→ Exercise set
A. Using the email thread on bogus Interface Down events, answer these short questions:
(i) Which three timeout intervals does the reply say helped?
(ii) How long does the perl script sleep?
(iii) Which AIX oslevel is given in the original message?
B. In one or two sentences, explain why the 2nd timeout is useful according to the email thread on bogus Interface Down events.
C. List every type of device that the original message in the email thread on bogus Interface Down events names as a source of the Interface Down events.

→ Text block
- - - -
John,
We ran into the same problem. Setting the timeout intervals
to the following helped:
5 20 7
The 1st timeout is long enough for normal WAN/LAN devices.
The 2nd one buys some time for network conjestion to go away.
The 3rd could be 3/5/7... it really was the 2nd one that counts.
The above settings improve false-down reporting about 80%.
In addition... I put in a script (perl) that does a little
"event-smoothing". Basically, it does the follwing:
a) Starts-up at the 1st interface-down (for any given node),
creates a file, and puts an entry in the file
(filename=nodename) of "interface-address status"
b) Sleeps for 2 minutes.
c) Wakes up and read all of the interfaces... and figures
out whether there were interface down/up pairs.
d) For any interface down/up pair... it does nothing. For
interfaces that are in-fact down... it reports them (page).
Note: One nice thing... if you write the code
correctly... you'll only get one page for
an entire router that goes down.
e) Finally, it deletes the temp "node-file".
----------
The program also does the following... to make the
above logic work:
a) Starts-up at the subsequent interface-down (or up) events.
b) If it discovers that the node-file already exists... then
it just adds an entry to the file... and exits (no sleep).
----------
Now the program does add an additional two minutes to the
detection sequence, but I don't get any (or very few) down/up
pages. The people that use this code will trade the sleep
for the additional two minutes.
Regards,
Gary Boyles, Intel
-----Original Message-----
From: John D. Westmoreland [mailto:jwestmor@dc-is.org]
Sent: Friday, August 25, 2000 9:18 AM
To: nv-l@tkg.com
Subject: [NV-L] Bogus Interface Down Events
I am running NetView for AIX V6R0 (AIX oslevel 4.3.1.0).
I keep receiving Interface Down events from various routers, hubs,
switches during netmon's polling cycle. During the next polling cycle,
the corresponding Interface Up events are received.
I can ping the interfaces, and the devices in question do not record any
outages in their internal error logs.
I have tried adjusting the timeout and retry parameters in SNMP Config.,
but I really don't want to change them too drastically.
Any suggestions???
_________________________________________________________________________
|
- - - -
→ Data extract
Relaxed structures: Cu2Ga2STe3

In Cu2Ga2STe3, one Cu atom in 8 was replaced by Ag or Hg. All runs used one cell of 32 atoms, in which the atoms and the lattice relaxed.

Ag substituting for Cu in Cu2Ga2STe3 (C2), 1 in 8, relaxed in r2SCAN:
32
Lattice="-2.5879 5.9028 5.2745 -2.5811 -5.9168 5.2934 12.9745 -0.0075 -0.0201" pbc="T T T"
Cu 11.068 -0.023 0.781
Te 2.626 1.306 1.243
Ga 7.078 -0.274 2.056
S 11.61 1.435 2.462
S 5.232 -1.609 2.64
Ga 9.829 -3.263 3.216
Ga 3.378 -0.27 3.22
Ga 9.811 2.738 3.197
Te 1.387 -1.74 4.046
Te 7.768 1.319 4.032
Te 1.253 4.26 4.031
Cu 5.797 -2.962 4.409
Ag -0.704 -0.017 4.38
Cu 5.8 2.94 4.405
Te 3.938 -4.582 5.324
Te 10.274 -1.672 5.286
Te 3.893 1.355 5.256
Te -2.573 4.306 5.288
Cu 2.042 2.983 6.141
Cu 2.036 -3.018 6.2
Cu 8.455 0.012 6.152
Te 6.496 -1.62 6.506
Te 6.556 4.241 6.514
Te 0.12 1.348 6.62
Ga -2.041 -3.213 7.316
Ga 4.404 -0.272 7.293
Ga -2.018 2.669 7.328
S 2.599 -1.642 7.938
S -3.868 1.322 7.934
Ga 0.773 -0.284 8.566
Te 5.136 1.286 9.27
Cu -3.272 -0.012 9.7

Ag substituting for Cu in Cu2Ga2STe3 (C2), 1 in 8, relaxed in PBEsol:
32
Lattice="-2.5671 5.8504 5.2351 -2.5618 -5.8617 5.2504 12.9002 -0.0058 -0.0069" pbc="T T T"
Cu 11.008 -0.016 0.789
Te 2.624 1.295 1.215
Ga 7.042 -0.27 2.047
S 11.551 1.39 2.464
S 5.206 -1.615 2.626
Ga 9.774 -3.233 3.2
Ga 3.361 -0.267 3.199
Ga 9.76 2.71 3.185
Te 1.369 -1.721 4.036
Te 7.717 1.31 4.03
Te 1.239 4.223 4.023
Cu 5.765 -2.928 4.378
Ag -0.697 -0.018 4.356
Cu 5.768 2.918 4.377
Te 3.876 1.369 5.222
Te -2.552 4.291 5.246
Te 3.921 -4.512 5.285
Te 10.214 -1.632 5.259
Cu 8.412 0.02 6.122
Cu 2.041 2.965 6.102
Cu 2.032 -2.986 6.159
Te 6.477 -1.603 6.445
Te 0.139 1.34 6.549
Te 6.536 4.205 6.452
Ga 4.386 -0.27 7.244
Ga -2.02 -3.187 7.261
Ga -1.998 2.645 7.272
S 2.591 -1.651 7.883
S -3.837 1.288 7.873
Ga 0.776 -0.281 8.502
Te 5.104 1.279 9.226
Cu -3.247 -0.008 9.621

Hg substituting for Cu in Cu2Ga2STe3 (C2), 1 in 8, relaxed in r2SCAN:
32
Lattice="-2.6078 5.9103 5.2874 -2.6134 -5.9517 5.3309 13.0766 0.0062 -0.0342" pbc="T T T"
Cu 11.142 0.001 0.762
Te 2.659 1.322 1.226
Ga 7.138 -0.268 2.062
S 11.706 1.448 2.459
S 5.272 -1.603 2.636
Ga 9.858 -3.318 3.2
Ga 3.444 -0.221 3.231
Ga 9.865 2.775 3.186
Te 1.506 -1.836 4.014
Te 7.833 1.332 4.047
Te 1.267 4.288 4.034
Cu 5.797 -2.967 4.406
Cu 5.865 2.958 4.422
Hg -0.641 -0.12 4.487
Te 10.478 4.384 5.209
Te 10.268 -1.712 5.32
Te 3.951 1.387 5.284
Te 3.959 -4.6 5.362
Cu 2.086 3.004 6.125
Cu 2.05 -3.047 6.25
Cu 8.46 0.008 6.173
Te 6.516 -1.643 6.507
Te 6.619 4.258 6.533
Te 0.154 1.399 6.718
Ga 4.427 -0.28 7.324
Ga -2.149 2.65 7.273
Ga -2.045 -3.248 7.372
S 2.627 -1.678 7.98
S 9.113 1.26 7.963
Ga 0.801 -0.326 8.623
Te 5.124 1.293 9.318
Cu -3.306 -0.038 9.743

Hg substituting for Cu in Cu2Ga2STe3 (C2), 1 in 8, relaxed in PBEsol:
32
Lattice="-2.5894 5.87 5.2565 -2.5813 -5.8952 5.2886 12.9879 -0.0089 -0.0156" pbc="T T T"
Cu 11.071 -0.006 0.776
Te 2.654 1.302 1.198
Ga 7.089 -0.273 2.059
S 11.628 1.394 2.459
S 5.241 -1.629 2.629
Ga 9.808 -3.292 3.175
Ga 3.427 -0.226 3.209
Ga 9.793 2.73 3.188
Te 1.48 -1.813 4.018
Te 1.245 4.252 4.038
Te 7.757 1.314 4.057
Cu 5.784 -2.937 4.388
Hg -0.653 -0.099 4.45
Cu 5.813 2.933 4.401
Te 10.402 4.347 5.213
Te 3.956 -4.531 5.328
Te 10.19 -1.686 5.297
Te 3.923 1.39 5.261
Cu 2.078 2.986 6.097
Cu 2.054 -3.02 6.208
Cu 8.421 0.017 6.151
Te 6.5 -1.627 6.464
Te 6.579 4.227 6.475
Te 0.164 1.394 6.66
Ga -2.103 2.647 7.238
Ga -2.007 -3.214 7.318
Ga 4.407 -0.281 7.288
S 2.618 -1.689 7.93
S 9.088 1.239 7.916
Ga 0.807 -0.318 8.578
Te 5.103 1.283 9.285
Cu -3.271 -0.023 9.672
- - - -
→ Solutions below
A.
(i) 5 20 7
(ii) 2 minutes
(iii) 4.3.1.0

B. The 2nd timeout buys some time for network congestion to go away. It is described as the one that really counted.

C.
- Routers
- Hubs
- Switches